WHAT TO WORK ON:
Look through the forum thread on loop alignment in Go and answer these:
(a) Which file does the thread say to edit in order to try the loop alignment hypothesis?
(b) By what percentage did aligning back-branch targets increase binary size?
(c) How much slower did the program become after a dead function call was inserted?

Open dvyukov opened 10 years ago
If you want to try to figure out how this could be loop alignment, please go ahead. I spent days on this a few years ago and got absolutely nowhere. I can't find any evidence that loop alignment matters. It may be something else entirely, but in general modern CPUs are black boxes that can misbehave on a whim and - at least for people not privy to the inner workings - simply cannot be fully understood. They are subtle and quick to anger. If you want to try the loop alignment hypothesis, you could edit src/liblink/asm6.c. Look for LoopAlign (MaxLoopPad = 0 means alignment is turned off right now). I am removing the Release-Go1.5 tag. If someone wants to work on this, great, but I am not going to promise to waste any more time on this. Long ago I made peace with the fact that this kind of variation is something we just have to live with sometimes.
Labels changed: added release-none, removed release-go1.5.
Status changed to Accepted.
I can confirm your conclusion. We need to wait until Go becomes important enough so that processor manufacturers allocate engineers for optimization. I've tried to align back-branch targets and all branch targets at 16 bytes (https://golang.org/cl/162890043) with no success. Alignment of back-branch targets increased binary size by 5.1%, all branches - 8.3%. So if we do it, we need something smarter, e.g. align only within real loops. I've checked that in both binaries stack segment address and fs register has equal values, so we can strike it out. Since code has moved, data segment also has a different address. So maybe it's related to data. But I don't see any functions in the profile that heavily access global data...
Just debugged another case, which turned out to be this issue. After inserting a dead function call program becomes 2.5% slower.
go version devel +b4538d7 Wed May 11 06:00:33 2016 +0000 linux/amd64 with this patch:
--- a/src/runtime/proc.go
+++ b/src/runtime/proc.go
@@ -1028,12 +1028,41 @@ func startTheWorldWithSema() {
add := needaddgcproc()
lock(&sched.lock)
+ var p1 *p
procs := gomaxprocs
- if newprocs != 0 {
- procs = newprocs
- newprocs = 0
+ if true {
+ if newprocs != 0 {
+ procs = newprocs
+ newprocs = 0
+ }
+ p1 = procresize(procs)

DATA SEGMENT:
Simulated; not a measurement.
{"formula": "(NH4)2Cu2P6O18·8H2O", "space_group": "P-1", "property": "magnetic ground state among collinear orders", "method": {"name": "r²SCAN+U+rVV10 (U = 3 eV on Cu)", "program": "dft", "known_error": "It can choose the wrong order, or give one to a crystal that really has none, and on three antiferromagnets of divalent Cu in our tests, r²SCAN with a U made the strongest coupling 1.3 to 1.9 times the measured one. Its competing phases and elements may have used any of our builds. Put on one zero, their energies agreed within 0.13 meV per atom in nine of ten, but about one magnetic run in fifty ended in another state."}, "notes": ["The formula unit of a net moment is NH₁₂CuP₃O₁₃.", "The moments are spins alone, and a site's is that within a sphere whose radius is about 0.4 of its atom's shortest bond.", "A label such as Cu1 counts that element's sites, in the structure's order.", "In our tests on ten oxides and oxychlorides of divalent Cu, the gap in r²SCAN with a U missed measured ones by 0.4 eV on average, and was from 1.0 too narrow to 0.4 too wide."], "caution": "Some of these results are doubtful; see the notes after them.", "values": {"magnetic_order": "ferromagnetic", "kind_of_order_is_decided_in_this_method": false, "net_moment_μB_per_formula_unit": 1.0, "magnetisation_T": 0.043, "site_moments_μB": {"Cu1": 0.79, "Cu2": 0.79}}, "structure": {"cell": {"a": 7.325, "b": 9.31, "c": 9.611, "alpha": 62.29, "beta": 70.65, "gamma": 81.5}, "sites": [["N", "2i", 0.1905, 0.1615, 0.3119], ["H", "2i", -0.0374, 0.3557, 0.5433], ["H", "2i", 0.0973, 0.1592, 0.6803], ["H", "2i", 0.1413, 0.9693, 0.7301], ["H", "2i", 0.0465, 0.1428, 0.3332], ["H", "2i", 0.1787, 0.4146, 0.4902], ["H", "2i", 0.1672, 0.6153, 0.0938], ["H", "2i", 0.1962, 0.2327, 0.3659], ["H", "2i", 0.2596, 0.0538, 0.3579], ["H", "2i", 0.2883, 0.5783, 0.2138], ["H", "2i", 0.2567, 0.222, 0.1865], ["H", "2i", 0.3042, 0.9349, 0.0992], ["H", "2i", 0.3768, 0.9872, 0.9077], ["Cu", "1a", 0, 0, 0], ["Cu", "1e", 0.5, 0.5, 0], ["P", "2i", 0.2231, 0.3651, 0.8664], ["P", "2i", 0.3246, 0.7092, 0.6863], ["P", "2i", 0.4447, 0.7265, 0.3546], ["O", "2i", 0.0337, 0.2794, 0.9432], ["O", "2i", 0.0725, 0.0473, 0.7718], ["O", "2i", 0.0987, 0.3242, 0.5192], ["O", "2i", 0.1798, 0.5563, 0.7749], ["O", "2i", 0.2077, 0.8585, 0.6277], ["O", "2i", 0.2621, 0.5386, 0.144], ["O", "2i", 0.2681, 0.9372, 0.0087], ["O", "2i", 0.2941, 0.6174, 0.3791], ["O", "2i", 0.3415, 0.3312, 0.7115], ["O", "2i", 0.3519, 0.334, 0.9694], ["O", "2i", 0.4249, 0.9042, 0.2528], ["O", "2i", 0.4438, 0.6916, 0.7915], ["O", "2i", 0.4672, 0.6904, 0.5283]], "relaxed_in": "r²SCAN+U+rVV10 (U = 3 eV on Cu)", "starting_structure": "a measured one from the Crystallography Open Database"}, "ground_state": {"method": "r²SCAN+U+rVV10", "program": "dft", "energy_above_hull_meV_per_atom": 19}, "notes_on_the_results": {"notes": ["The lowest orders that were compared lie within 1 meV per magnetic atom of each other, so in this method the crystal would order only below about 10 K, if at all, unless other pairs of spins couple more strongly.", "The magnetic order is undecided, since the lowest states are too close to rank with confidence. One of them has opposed spins and no net moment, and the values are for another.", "This is the lowest state found from 11 collinear starts. With the full k-points, and relaxed only where that promised a gain, the best other state, in which the share of Cu1–Cu2 pairs that are opposed is none at 5.48 Å, all at 6.33 Å and all at 8.22 Å, lies within 0.1 meV per Cu of it.", "The electrons with a U may settle in several states, and this is the lowest that a search found in this cell."]}}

SOLUTION TO THIS EXERCISE:
(a) src/liblink/asm6.c
(b) 5.1%
(c) 2.5% slower